● WHAT IS BEING ASKED:
Please report how many lines of the data include the word "work", with the number as the entire reply.

:: EXERCISE DATA

Simulation summary

PBE0@PBE predicts that KMgLaWO6 (space group F-43m, No. 216) has a theoretical minimum direct band gap of 5.362 eV.
MACE-MPA-0 (machine-learned potential) gives ordered Sn0.5Ge0.5O2 (space group Cmmm, No. 65) ([100], [001] shear strain component = +2.25%) a total energy per atom referenced to zero strain of 2.402 meV/atom and a σ_shear of 3.080 GPa.
PET-OMat-S (machine-learned potential) predicts that wurtzite aluminium antimonide (under uniaxial strain of -2.25% in the [0001] direction) has a mean atomic volume of 29.8 A^3/atom. In experiments on unstrained AlSb (F-43m), the volume is 28.86 Å³/atom (diffraction).
WC gives a sheet of ZrSSe a theoretical minimum direct band gap of 1.200 eV.
SevenNet-l3i5 (machine-learned potential) predicts that AlCu (space group P-6m2) (remark: without LO-TO splitting) has a highest Γ-point phonon frequency of 299 1/cm.
SevenNet-0 (machine-learned potential) predicts that WNb2VO8 (space group Pmmm) (remark: doubtful: it relaxed to a cell whose proportions differ from the given one's by over 8%) has a mean atomic volume of 12.2 A^3/atom.
WC predicts that HfNb7N8 (space group Cmmm, No. 65) has a N(E) within ~0.4 eV of EF of 0.435 states/eV per atom.
PET-MAD-S 1.6 (machine-learned potential) predicts that PbZnS2 (space group P3m1, No. 156) (lattice parameters set to HgZnS2 values) (remark: without LO-TO splitting) has a highest Γ-point phonon frequency of 383 1/cm.
PET-OMat-S (machine-learned potential) predicts that La2FeScO6 (space group R-3) (-3% uniaxial strain along [0001]) has a mean atomic volume of 12.5 A^3/atom.
BLYP predicts that chromium monoselenide (CrSe) (space group P63/mmc, No. 194) has a magnetic moment of 0.01 μ_B/atom.
MACE-MPA-0+D3(BJ) (machine-learned potential) predicts that Li2SbNbO6 (space group R-3) has a lowest zone-center optical phonon frequency (negative if imaginary) of 123.8 1/cm.
GFN1-xTB (tight binding) predicts that Co2NiSi6 (space group I4/mmm, No. 139) ((110) plane strained biaxially by -0.8%) has a mean atomic volume of 13.9 A^3/atom.
DFT-PBEsol predicts that RuCoAl (space group I4mm, No. 107) (remark: doubtful: it includes the strain energy of another functional's geometry) has a ΔHf of -0.25 eV atom⁻¹.
DFT-HSE06 gives ZrTi2O6 (space group C2, No. 5) a theoretical Eg of 5.39 eV.
rev-vdW-DF2 predicts that PbZnNCl (space group P3m1) (+1.5% biaxial strain in the (0001) plane) has an electron band mass of 0.37 m0.
MACE-MPA-0 (machine-learned potential) predicts that ordered HgSe0.25Te0.75 (space group R3m, No. 160) ((0001) plane strained biaxially by -4.5%) has a mean atomic volume of 33.5 A^3/atom.
SevenNet-l3i5 (machine-learned potential) gives BaSr2Hf3O9 (space group P-3m1, No. 164) (remark: without LO-TO splitting) a highest Γ-point phonon frequency of 807 1/cm.
DFT-PBE predicts that BaSnO2 (space group P4mm, No. 99) ((001) plane strained biaxially by -0.75%) (remark: doubtful) has a unit-cell edge length a of 4.241 Å and a lattice parameter c of 4.331 Å.
DFT-PBE predicts that hafnium germanate (HfGeO4) (space group Cmmm, No. 65) (remark: doubtful: it includes the strain energy of another functional's geometry) has a ΔHf of -2.44 eV atom⁻¹.
DFT-PBE predicts that MnFe2CoPt2 (space group P2/m) has a crystallographic density Dx of 12.57 g cm⁻³, an avg. NN distance rNN of 2.549 Å, a unit-cell edge length a of 4.497 Å, a b-axis lattice constant of 2.791 Å, a lattice parameter c of 6.544 Å and a conventional unit cell angle β of 97.94 degrees.
DFT-PBE gives CuAl3 (space group Pm-3m, No. 221) a mean atomic volume of 15.2 A^3/atom.
MACE-MPA-0 (machine-learned potential) predicts that Pd3Co5Si8 (space group Cm, No. 8) (under uniaxial strain of +2% in the [100] direction) has a mean atomic volume of 12.8 A^3/atom.
SevenNet-0 (machine-learned potential) gives ordered In0.25Ga0.5Al0.25Sb (space group R3m, No. 160) (under uniaxial strain of -1.5% in the [0001] direction) a total energy per atom referenced to zero strain of 0.999 meV/atom and a uniaxial stress (tension positive) of -0.665 GPa.
SevenNet-l3i5 (machine-learned potential) predicts that GaScBN3 (space group P3m1, No. 156) has a mean atomic volume of 10.8 A^3/atom.
DFT-r2SCAN predicts that NiAs-type vanadium monophosphide (space group P63/mmc, No. 194) (remark: doubtful: a missing or small moment may come from starting with too little spin, or none) has a mean atomic volume of 13.3 A^3/atom. In the lab, it shows a volume of 13.62 Å³/atom (diffraction).
DFT (LDA) predicts that cesium hexachlorobismuthate(III) (Cs3BiCl6) (space group Fm-3m, No. 225) has a mean atomic volume of 38.4 A^3/atom. Experiment gives Cs3BiCl6 (C2/c) a volume of 36.04 Å³/atom (diffraction).
DFT (LDA) predicts that cobalt monoaluminide (CoAl) (space group Pnma, No. 62) has a N(E) within ~0.2 eV of EF of 0.971 states/eV per atom, a spin polarization near the Fermi level of -21.59 % and a largest local magnetic moment (spin contribution) of 0.310 μ_B.
DFT-PBE predicts that La3Ti2N3O4 (space group I-4m2, No. 119) (under uniaxial strain of -0.5% in the [001] direction) has an electron band mass of 0.42 m0.
PET-OMat-S (machine-learned potential) predicts that Co6Ir (space group P-3m1, No. 164) has a ΔHf of 0.04 eV atom⁻¹.
MACE-MPA-0+D3(BJ) (machine-learned potential) predicts that ordered SrHf0.5Zr0.5O3 (space group P4/mmm, No. 123) has a ΔHf of -3.52 eV atom⁻¹.
DFT-PBEsol predicts that TbAg2Ga (space group Fm-3m, No. 225) has a mean atomic volume of 19.1 A^3/atom.
revPBE+D3(BJ) gives zinc-blende InAs (space group F-43m) (-2% biaxial strain in the (001) plane) a total energy per atom referenced to zero strain of 5.081 meV/atom and an average in-plane normal stress (+ tensile, − compressive) of -1.486 GPa.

1. IrNiSi2 (Pmn21, No. 31), (010) slab, 10.5-Å-thick slab: MACE-MPA-0 (machine-learned potential) surface energy 2.07 J/m²
2. marcasite-type FeSe2 (Pnnm), (100) surface, 7.1 Å film: SCAN (remark: doubtful) theoretical band gap 0.00 eV [lab value: bulk FeSe2 (Pnnm): band gap 0.9 eV]
3. ferroelectric lithium tantalate, neutral vacancy on the tantalum sublattice, supercell size: 40 atoms: GGA-PBE mean outward shift of the defect site's first shell of neighbours 0.268 Å, largest shift of a host atom 0.862 Å
4. NbS (P-6m2): GGA-PBEsol density of states within about 0.4 eV of the Fermi level 0.578 states/eV per atom
5. HfTiSi2, (010) film, about 10 Å thick (on the ordered crystal's own axes), with Zr for the outermost Hf: RPBE density of states within about 0.2 eV of the Fermi level 0.608 states/eV per atom, spin polarisation near the Fermi level -7.29 %, largest spin moment on one atom 0.459 μB
6. GeBiSbTe4 (R3m, No. 160), 2D slab, 2 ML: HSE (remark: doubtful: the step to a band edge, which was taken from another method's bands, may not hold here) work function 5.45 eV
7. NaNCO (R3m, No. 160), (11-20) slab, 6.9-Å-thick slab: GGA-PBE (remark: doubtful: it includes the strain energy of another functional's geometry) surface energy 0.27 J/m²
8. PtPd2 (I4/mmm, No. 139), (001) slab, 11.9-Å-thick slab: GGA-PBEsol work function 5.18 eV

Computed values

Compound & Symmetry & System & Method & Remark & Result & measured \\
\hline
AuGeNi$_2$ & Fm$\bar{3}$m & pressurized to 3 GPa & r2SCAN meta-GGA & - & volume 12.9 Å³/atom & - \\
MoO$_9$Re$_2$ & P4/mmm & +2% (100) biaxial strain & GGA-PBEsol & - & lattice constant c 11.56 Å; density 6.082 g/cm³; mean distance to the nearest neighbour 1.896 Å; shortest distance from Mo to its first shell of neighbours 1.880 Å; longest distance from Mo to its first shell of neighbours 1.967 Å; strain normal to the (100) plane -0.324 % & - \\
HfO2 & P42/nmc & - & GW (G₀W₀@PBEsol) & - & computed band gap 6.24 eV & HfO2 (monoclinic, P21/c): band gap 5.7 eV \\
B$_2$CoFe & I$\bar{4}$m2 & - & PET-OMat-S (machine-learned potential) & - & lowest optical phonon at the zone centre (negative if imaginary) 183.2 cm⁻¹ & - \\
AsF$_6$Li & R$\bar{3}$ & constrained to the LiPF$_6$ lattice & GGA-PBEsol & - & mean electron mass 1.22 m_e & - \\
Ba2ZnS3 & P-6 & - & PBEsol+D3(BJ) & doubtful: it includes the strain energy of another functional's geometry & energy of formation -1.39 eV/atom & - \\
Co2FeSi & Fm-3m & - & PET-OMat-S (machine-learned potential) & - & longitudinal speed of sound in a polycrystal 6.016 km/s; transverse speed of sound in a polycrystal 2.956 km/s; elastic Debye temperature 443.2 K & - \\
W3MoSe12 & P4/mmm & - & GGA-PBEsol & - & density 5.669 g/cm³; mean distance to the nearest neighbour 2.441 Å; lattice constant a 9.768 Å; lattice constant c 4.897 Å; mean distance from the Se site to its 2 nearest neighbours 2.444 Å & - \\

::::

● RESPONSE BELOW:
2